Exercise requirements
According to the groonga-normalizer-mysql instructions, which plugin has to be registered before the normalizers can be used?

Passage to read
------------
Run CMake. Here is a command line to install Groonga to `C:\groonga` folder:

    groonga-normalizer-mysql-X.Y.Z> cmake . -G "Visual Studio 12 Win64" -DCMAKE_INSTALL_PREFIX=C:\groonga

Build:

    groonga-normalizer-mysql-X.Y.Z> cmake --build . --config Release

Install:

    groonga-normalizer-mysql-X.Y.Z> cmake --build . --config Release --target Install

## Usage

First, you need to register `normalizers/mysql` plugin:

    groonga> register normalizers/mysql

Then, you can use `NormalizerMySQLGeneralCI` and
`NormalizerMySQLUnicodeCI` as normalizers:

    groonga> table_create Lexicon TABLE_PAT_KEY --default_tokenizer TokenBigram --normalizer NormalizerMySQLGeneralCI

## Dependencies

* Groonga >= 3.0.3

## Mailing list

* English: [groonga-talk@lists.sourceforge.net](https://lists.sourceforge.net/lists/listinfo/groonga-talk)
------------
Given data
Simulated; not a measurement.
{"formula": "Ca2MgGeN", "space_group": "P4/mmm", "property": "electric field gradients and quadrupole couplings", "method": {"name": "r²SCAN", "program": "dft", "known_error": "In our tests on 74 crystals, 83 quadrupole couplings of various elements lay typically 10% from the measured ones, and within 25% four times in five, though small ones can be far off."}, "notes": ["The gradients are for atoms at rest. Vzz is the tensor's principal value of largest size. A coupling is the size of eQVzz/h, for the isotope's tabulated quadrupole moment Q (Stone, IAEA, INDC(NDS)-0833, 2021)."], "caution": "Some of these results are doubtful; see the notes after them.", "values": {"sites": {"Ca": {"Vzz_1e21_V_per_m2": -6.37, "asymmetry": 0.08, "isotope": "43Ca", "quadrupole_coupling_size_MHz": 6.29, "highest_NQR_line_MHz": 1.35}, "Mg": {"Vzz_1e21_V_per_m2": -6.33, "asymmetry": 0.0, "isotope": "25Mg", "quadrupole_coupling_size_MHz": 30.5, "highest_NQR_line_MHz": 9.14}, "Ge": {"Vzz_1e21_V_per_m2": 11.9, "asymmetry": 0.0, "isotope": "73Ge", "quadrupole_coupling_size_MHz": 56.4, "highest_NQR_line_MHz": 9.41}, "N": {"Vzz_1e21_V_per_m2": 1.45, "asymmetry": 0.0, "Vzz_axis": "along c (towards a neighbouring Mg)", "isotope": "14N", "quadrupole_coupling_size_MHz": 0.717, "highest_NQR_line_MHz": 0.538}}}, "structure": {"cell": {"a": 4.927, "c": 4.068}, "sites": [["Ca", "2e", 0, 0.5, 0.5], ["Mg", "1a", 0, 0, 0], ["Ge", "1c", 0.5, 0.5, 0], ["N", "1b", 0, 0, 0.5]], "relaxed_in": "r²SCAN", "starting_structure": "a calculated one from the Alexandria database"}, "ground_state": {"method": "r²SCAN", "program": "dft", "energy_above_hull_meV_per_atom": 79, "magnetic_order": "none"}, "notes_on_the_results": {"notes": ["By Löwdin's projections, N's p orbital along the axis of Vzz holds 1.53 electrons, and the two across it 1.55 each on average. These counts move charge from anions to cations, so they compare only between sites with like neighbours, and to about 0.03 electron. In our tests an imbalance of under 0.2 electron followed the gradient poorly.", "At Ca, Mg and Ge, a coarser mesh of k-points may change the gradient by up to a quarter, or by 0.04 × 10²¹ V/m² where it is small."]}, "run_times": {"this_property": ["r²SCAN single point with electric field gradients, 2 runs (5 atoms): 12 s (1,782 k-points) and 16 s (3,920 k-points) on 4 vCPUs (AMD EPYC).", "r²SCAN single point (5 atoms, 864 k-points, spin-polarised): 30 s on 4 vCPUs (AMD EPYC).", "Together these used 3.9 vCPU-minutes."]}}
------------
Answer
The `normalizers/mysql` plugin has to be registered first.